The Online Safety Bill, now being debated – at significant length – in the House of Lords, has its origins in a government White Paper, then addressing ‘Online Harms’ in April 2019. It is a Bill whose progress has been marked by significant government U-turns – with pressure on it from what might be loosely defined as the ‘free speech’ lobby versus the ‘protect children and vulnerable adults’ grouping. There’s also a Big Tech lobby and a ‘concerned about Big Tech’ lobby.

This has combined with a government that clearly lacks a grasp of the issues and the directions in which it wants to head, producing some dizzying see-saws. One example is the original inclusion of education in digital literacy, later dropped (I’m backing forthcoming amendments that would restore them). 

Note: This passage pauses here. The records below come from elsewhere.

# Output of a DFT surrogate (not calculations)

Within ML-r2SCAN and r2SCAN+rVV10, Mg6SbAs3 in P21/m is found to have a refr. index of 2.99.
Within ML-r²SCAN, TbAg4Au in F-43m (remark: 4f levels left out) is found to have an estimated E_g (with SOC) of 0.00 eV.
Within ML-r2SCAN+U, BaCoO2Cl in Cmcm is found to have a CB1–CB2 separation within the CBM spin channel of 0.10 eV.
Within ML-r²SCAN, Ta6PdCu in Cmcm is found to have a mass density of 15.5 g/cm3.
BaMg2Ga3 in Immm was studied in ML-r²SCAN, where its σ_abs/V for a small spherical nanoparticle in water at λ = 400–700 nm equals 13.1 μm²/μm³.
Within ML-r²SCAN, Li2HgSnSe4 in Pc is found to have a magnetization M of 0.000 μ_B/atom.
CuGa2AsSe2 in I-4m2 was studied in ML-r2SCAN+SOC, where its conduction-band spin splitting Δ_c equals 0.1 meV.
Si3C2S2 in P42/nmc was studied in ML-r2SCAN+rVV10, where its elastic modulus c11 equals 305 GPa.
Within ML-r2SCAN and r2SCAN+rVV10, Sr2ZnP2 in Ibam is found to have a R (below E_g) of 0.226.
P42/mnm CoGa3(111) on P-3m1 CaMg2P2(0001) was studied in ML-r2SCAN+rVV10, where its shortest nearest-neighbour distance across the interface equals 2.40 Å.
Ca2Rh3IrGe4 in P-4m2 was studied in ML-r²SCAN, where its estimated E_g (with SOC) equals 0.00 eV.
Sr2YSbO6 in P-1 (at T = 300 K) was studied in ML-r²SCAN, where its frequency below which phonons contribute 90% of κ_L equals 226 cm⁻¹.
Within ML-r²SCAN, BaZnAlGe2 in I-4m2 is found to have an elastic modulus c33 of 83 GPa.
Within ML-r2SCAN+rVV10 and r2SCAN, Ba3Ca3Bi2N2 in P63/mmc is found to have a mean energy of the longitudinal polar phonons of 27.6 meV.
Within ML-r²SCAN, La6AgSn in I4/mmm is found to have an imaginary dielectric function ε_2 (interband only) at 0.5 eV of 84.
YLiSe2 in P-421m was studied in ML-r2SCAN+rVV10 and r2SCAN, where its elastic modulus c11 equals 90 GPa.
Within ML-r²SCAN, Cu3Ir4Zn4 in Immm is found to have an imaginary dielectric function ε_2 (interband only) at 3 eV of 12.9.
MgMn3Zn2Si4Te12 in P-42m was studied in ML-r2SCAN+rVV10, where its T_D derived from the average phonon frequency equals 292 K.
Within ML-r²SCAN, Y3PtIn5 in P-62m is found to have a cohesion energy calculated with SO coupling of 3.98 eV atom⁻¹.
Within ML-PBEsol, ZnCrN2 in I41/amd is found to have an absolute value of the spin polarization at E_F of 16.5 %.
Within ML-r²SCAN, Ti2PtRh in P4/mmm is found to have a highest plasma frequency ω_p in any direction of 5.28 eV.
Within ML-r2SCAN+U, Mn2OBr2 in I4/mmm is found to have a largest site-resolved magnetic moment of 4.2 Bohr magnetons.
A vacancy on the Cd sublattice in MgBeCd2S4 in I-42m (at the chemical potential limit most favorable to the defect) was studied in ML-r2SCAN+rVV10 with HSE06 band edges (remark: further charges may be stable), where its E_f(q = +2, E_F = E_VBM) equals 1.04 eV.
Within ML-r²SCAN, Ba2Au3Al in Fmmm is found to have a spectral reflectance R(λ) at 650 nm of 59.2 %.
Surrogate-model predictions for materials that may not exist (not calculations).

RbK2P [Fm-3m, No. 225] was studied in ML-r²SCAN, where its bulk modulus −V(∂P/∂V) equals 19 GPa.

# Surrogate-model predictions for known or invented materials (not first-principles results)

Crystal	Space group	Case	Method	Remark	Result
Pt8Al21	I41/a, no. 88	-	ML-r2SCAN meta-GGA	-	K0 144 GPa
NaClO4·2H2O	P-1, no. 2	-	ML-r2SCAN+rVV10	without LO-TO splitting	top zone-centre optical mode 3775 1/cm
GeNb2S6	C2/m, no. 12	-	ML-r2SCAN+rVV10	-	plasma energy 2.54 eV
Sc2GaCuNi8	F-43m, no. 216	(110)-oriented surface	ML-RPBE	-	E_ads(S) from RPBE -2.53 eV
Sn4GeS6	Cc, no. 9	(11-1)-oriented surface, from the bulk band edges	ML-HSE06 hybrid DFT	-	ionization potential (IP) 5.39 eV
AlP0.1875Sb0.8125/In0.125Ga0.875As0.5P0.5 on InSb(001)	-	-	ML-HSE06+SOC	this method failed a lab check	VBO (AlP0.1875Sb0.8125 relative to In0.125Ga0.875As0.5P0.5) -0.21 eV
a-SiO2/a-HfO2 (oxide layer: 50% Ca + 50% Na)	-	-	ML-r2SCAN meta-GGA	a learned potential made the glass; this method failed a lab check; the HfO2 is largely crystalline	Vt shift -1.264 V
AuSbS2	R-3m, no. 166	-	ML-DD-r2SCANH with spin-orbit coupling	-	predicted energy band gap 1.19 eV
K2AlTa2O7	I4/mmm	-	ML-r2SCAN meta-GGA	-	K0 148 GPa
Hf4NbN5	R3, no. 146	(3-2-12)-oriented surface	ML-r2SCAN meta-GGA	-	adsorption energy E_ads of N at the r2SCAN level -1.20 eV
Mg2Sn	Fm-3m	(110) surface	ML-r2SCAN meta-GGA	-	ionization potential (IP) 3.90 eV
Si(110) covered by Lu, with S segregation	-	-	ML-r2SCAN with HSE06 band edges	this method failed a lab check	Schottky barrier height for electrons 0.36 eV
copper zirconate	Pc, no. 7	(010)-oriented surface	ML-r2SCAN meta-GGA	-	ionization potential (IP) 5.90 eV
CsAg3K2I6	C2/m, no. 12	-	ML-r2SCAN+rVV10	-	ΔEf -0.97 eV atom⁻¹
orthorhombic InGaN2(010) [wurtzite (10-10)] with a face-centered cubic Ag(111) overlayer	-	-	ML-r2SCAN+rVV10	this method failed a lab check	W_sep 1.70 J m-2
AuBiTe3	C2/c, no. 15	-	ML-r2SCAN+rVV10	-	ΔEf -0.07 eV atom⁻¹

Within ML-r2SCAN meta-GGA, Mg14Si4Bi2P3 in P4/mmm, #123 is found to have an electron-phonon resistivity at 300 K of 54 μΩ-cm. fluorite-type NiSi2 (110) deposited on tetragonal AgInS2 (103) was studied in ML-r2SCAN+rVV10 with HSE06 band edges (remark: this method failed a lab check), where its n-SBH equals 0.21 eV. Within ML-r2SCAN+rVV10 with HSE06 band edges, rhombohedral KYS2 (10-14) on top of orthorhombic MgTe2O5 (001) is found to have a valence band offset (KYS2 relative to MgTe2O5) of -0.03 eV. TiPd6Al5 in Cmmm, #65 was studied in ML-r2SCAN meta-GGA, where its ΔEf equals -0.82 eV/atom. Within ML-r2SCAN, quasi-harmonic to first order, ErNi6Ge4 in P-6m2 is found to have an αV/3 at room temperature (r2SCAN) of 12.2 ×10⁻⁶ K⁻¹. Within ML-r2SCAN+U, C14H10N4O6Zn in P-1, #2 (at T = 300 K) is found to have a κ_lat without phonon-isotope scattering of 1.89 W/m·K. amorphous Si13Sb14Ge9S64 was studied in ML-r2SCAN+rVV10 (remark: a learned potential made the glass), where its formation energy per atom (E_form) equals -0.39 eV/atom. Within ML-r2SCAN meta-GGA, Ba6CrFe3H4O10 in P21/c, #14 (remark: without LO-TO splitting) is found to have an ω_max(Γ) of 1711 cm⁻¹. Within ML-r2SCAN+rVV10, PmP2O6Br in I4/mmm, #139 is found to have a hole mass of 2.56 m_e. Fe4RhAl5 in P4/mmm, #123 was studied in ML-r2SCAN meta-GGA, where its bare plasma frequency ωpl equals 2.83 eV. Within ML-r2SCAN+rVV10, amorphous indium-tellurium-sulfur (14 at.% In, 64 at.% Te and 22 at.% S) (remark: a learned potential made the glass) is found to have a formation energy per atom (E_form) of -0.10 eV/atom. Within ML-r2SCAN+D3, amorphous germanium-silicon-selenium-oxygen (32 at.% Ge, 16 at.% Si, 34 at.% Se and 18 at.% O) (remark: a learned potential made the glass) is found to have a formation energy per atom (ΔEf) of -0.50 eV/atom.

ML estimates for real and hypothetical materials

Calculations on AlOsTe4 [Cmmm] with ML-HSE06 yield an estimated VBM–CBM gap of 0.00 eV.

With ML-r2SCAN+rVV10, we obtain for Al–Hf–O–N glass (29.6 at.% Al, 9.4 at.% Hf, 56.7 at.% O and 4.3 at.% N) (remark: a learned potential made the glass) a Young's modulus E of 162 GPa.

With ML-r2SCAN with HSE06 band edges, we obtain for Pd_C in trigonal Na2PtC2 [P-3m1, trigonal] (remark: further charges may be stable) a trap level E_t − E_v (+/0) of 0.41 eV.

With ML-r²SCAN, we obtain for S and Ag on each other's sites in YAgS [P-62m] (charge: 0) a defect formation energy E_form of a closely spaced antisite pair of 2.22 eV.

With ML-r2SCAN+rVV10 with HSE06 band edges, we obtain for GaS monolayer on a Hf(10-10) electrode (remark: this method failed a lab check) a Schottky barrier Φ_n of 1.76 eV.

Calculations on ZrS3 monolayer on a Ni(100) electrode with ML-r2SCAN+rVV10 with HSE06 band edges (remark: this method failed a lab check) yield a Schottky barrier Φ_n of 0.21 eV.

With ML-HSE06 + SOC, we obtain for an InxAl1−xAs (x = 0.1875)/Al0.625Ga0.375As0.4375Sb0.5625 heterostructure, pseudomorphic on InP(001) (remark: this method failed a lab check) a barrier height for electrons going from In0.1875Al0.8125As to Al0.625Ga0.375As0.4375Sb0.5625 of 0.31 eV.

With ML-r2SCAN+rVV10, we obtain for the Pd(111)/rock salt-type ScN(001) interface (remark: this method failed a lab check) a work of separation W_sep of 2.16 J m-2.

Surrogate-model predictions for real and hypothetical materials:

## β-Ga1.5In0.5O3/β-AlGa0.75In0.25O3 heterojunction, (−201) orientation, at the in-plane lattice constant of β-AlGaO3
an ML model of a dielectric-dependent hybrid + SOC results
remark: this method failed a lab check
valence band offset (β-In0.5Ga1.5O3 relative to β-AlIn0.25Ga0.75O3): 0.41 eV

## AlV3O9 in C2/c, Sc on O's site, in the growth that favours it most
ML-r2SCAN with HSE06 band edges results
remark: further charges may be stable
E_form (EF at midgap): 3.34 eV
Output of a DFT surrogate for known or invented materials (not simulated directly).

With ML-r²SCAN+rVV10 and r²SCAN, we obtain for Li₆TaNbS₈ (P4̄m2, no. 115) a maximum longitudinal piezoelectric strain constant of 3 pC/N.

Ga5Ge2 (C2/c), (001)-oriented surface; ML-r2SCAN; specific surface energy 0.6 J/m²
La2FeRhTe6 (P-3m1), (01-11)-oriented surface; ML-r2SCAN; specific surface energy 0.3 J/m²
Bi2AsS3 (P-3m1), (0001)-oriented surface; ML-r²SCAN+rVV10; specific surface energy 0.1 J/m²
Na3Ge5TaO14 (P321), (10-11)-oriented surface; ML-r2SCAN; specific surface energy 1.0 J/m²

# A fitted model's guesses for known or invented materials

Calculations on amorphous B–Nb–Hf–O (19.5 at.% B, 10.1 at.% Nb, 5.2 at.% Hf and 65.1 at.% O) with ML-r²SCAN+rVV10 (remark: a learned potential made the glass) yield a density of 3.9 g/cm³.
With ML-r²SCAN+rVV10, we obtain for amorphous Zn–Ga–Sn–O (27.3 at.% Zn, 9.7 at.% Ga, 7 at.% Sn and 55.9 at.% O) (remark: a learned potential made the glass) a density of 5.7 g/cm³.
Calculations on amorphous TiBaCo (atomic ratio Ti:Ba:Co = 86:8:6) with ML-r2SCAN (remark: a learned potential made the glass) yield a density of 4.7 g/cm³.
Calculations on Fe₆₁Co₂₁Zr₉B₉ metallic glass with ML-r2SCAN (remark: a learned potential made the glass) yield a density of 7.6 g/cm³.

Ca2Pd3As3 in Immm
functional: ML-r2SCAN
interband imaginary permittivity ε″ at 5 eV: 6.47

La4Sc2Ir3Rh3Au6 in P3m1
functional: ML-r2SCAN
interband imaginary permittivity ε″ at 5 eV: 8.16

YCu3Ga4 in P4/mmm
functional: ML-r2SCAN
interband imaginary permittivity ε″ at 5 eV: 6.51

Hf4TiZn3 in P4/mmm
functional: ML-r2SCAN
interband imaginary permittivity ε″ at 5 eV: 7.41

PdAu2Bi2 in C2/m
functional: ML-r2SCAN
interband imaginary permittivity ε″ at 5 eV: 5.97

Ti6SiC3 in Pnma
functional: ML-r2SCAN
interband imaginary permittivity ε″ at 5 eV: 9.8

SrAu2Hf9 in I41/amd
functional: ML-r2SCAN
interband imaginary permittivity ε″ at 5 eV: 6.86

BaOs2Ga3 in Cmcm
functional: ML-r2SCAN
interband imaginary permittivity ε″ at 5 eV: 8.22

WMgIr6 in P4/mmm
functional: ML-r2SCAN
interband imaginary permittivity ε″ at 5 eV: 9.2

SrZn3Co4Bi2Pd9 in Cmcm
functional: ML-r2SCAN
interband imaginary permittivity ε″ at 5 eV: 5.77

La4SbPTe2 in P2/m
functional: ML-r2SCAN+rVV10
interband imaginary permittivity ε″ at 5 eV: 9.0

YIn2Ga2GeBiAu in C2/c
functional: ML-r2SCAN
interband imaginary permittivity ε″ at 5 eV: 5.03

Ba3Al2GePd3 in P1
functional: ML-r2SCAN
interband imaginary permittivity ε″ at 5 eV: 4.94

MnAuGa in P-6m2
functional: ML-r2SCAN
interband imaginary permittivity ε″ at 5 eV: 7.02

Hf7Nb8VGe7PC8 in P-3m1
functional: ML-r2SCAN
interband imaginary permittivity ε″ at 5 eV: 11.7

Zr3Ni2AuPtAl2 in Amm2
functional: ML-r2SCAN
interband imaginary permittivity ε″ at 5 eV: 9.3

ZrSc14Mo in Cmmm
functional: ML-r2SCAN
interband imaginary permittivity ε″ at 5 eV: 4.66

La2MgZn3Ge4 in P-4m2
functional: ML-r2SCAN
interband imaginary permittivity ε″ at 5 eV: 7.76

Ti6AsGa5 in Immm
functional: ML-r2SCAN
interband imaginary permittivity ε″ at 5 eV: 13.5

MoRh6Pd2 in C2/m
functional: ML-r2SCAN
interband imaginary permittivity ε″ at 5 eV: 5.01

Ni7GeSi2 in I4/mmm
functional: ML-r2SCAN
interband imaginary permittivity ε″ at 5 eV: 7.09

Y3Ac4Rh2 in C2/m
functional: ML-r2SCAN
interband imaginary permittivity ε″ at 5 eV: 5.22

Zr4Ti2Al5Co4Ag in R3m
functional: ML-r2SCAN
interband imaginary permittivity ε″ at 5 eV: 9.6

ZrTi2Fe6Rh6W6 in I-4m2
functional: ML-r2SCAN
interband imaginary permittivity ε″ at 5 eV: 12.9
U4Co4ScAl (P4/m) by ML-DFT (r2SCAN) → magnitude of the spin polarisation P at the Fermi energy 9 %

Estimates, from a fitted model

Columns: ML-estimated photoelectric work function [electronvolts]; ML-estimated enthalpy of formation [eV per atom]; ML-estimated characteristic Debye temperature [K]; ML-estimated point of fusion [kelvin]; ML-estimated bulk modulus [GPa]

Then there’s the ‘end-to-end encryption’ of private message issues, on which House members have received significant lobbying from Britons gravely concerned about the threat to their privacy. I quoted a range of NGOs, from Liberty to Article 19, pointing out ‘none of us want to feel as though someone is looking over our shoulder when we are communicating’.

As I pointed out some people crucial to our democracy and human rights around the world, investigative journalists and campaigners, have particular cause for concern about this amendment. For should tools be created to break through the encryption, even should the UK be the only place to mandate them, it’s a technical genie unlikely to remain in its bottle. It was obvious from the debate that the government is far from clear on what it is asking for, and the possible impacts, which could, at one end, see companies like WhatsApp leaving the UK.

But underlying all of the debate around the Bill, and the government’s approach, is its starting position – focused on harms and safety, rather than benefits and gains, particularly for young people.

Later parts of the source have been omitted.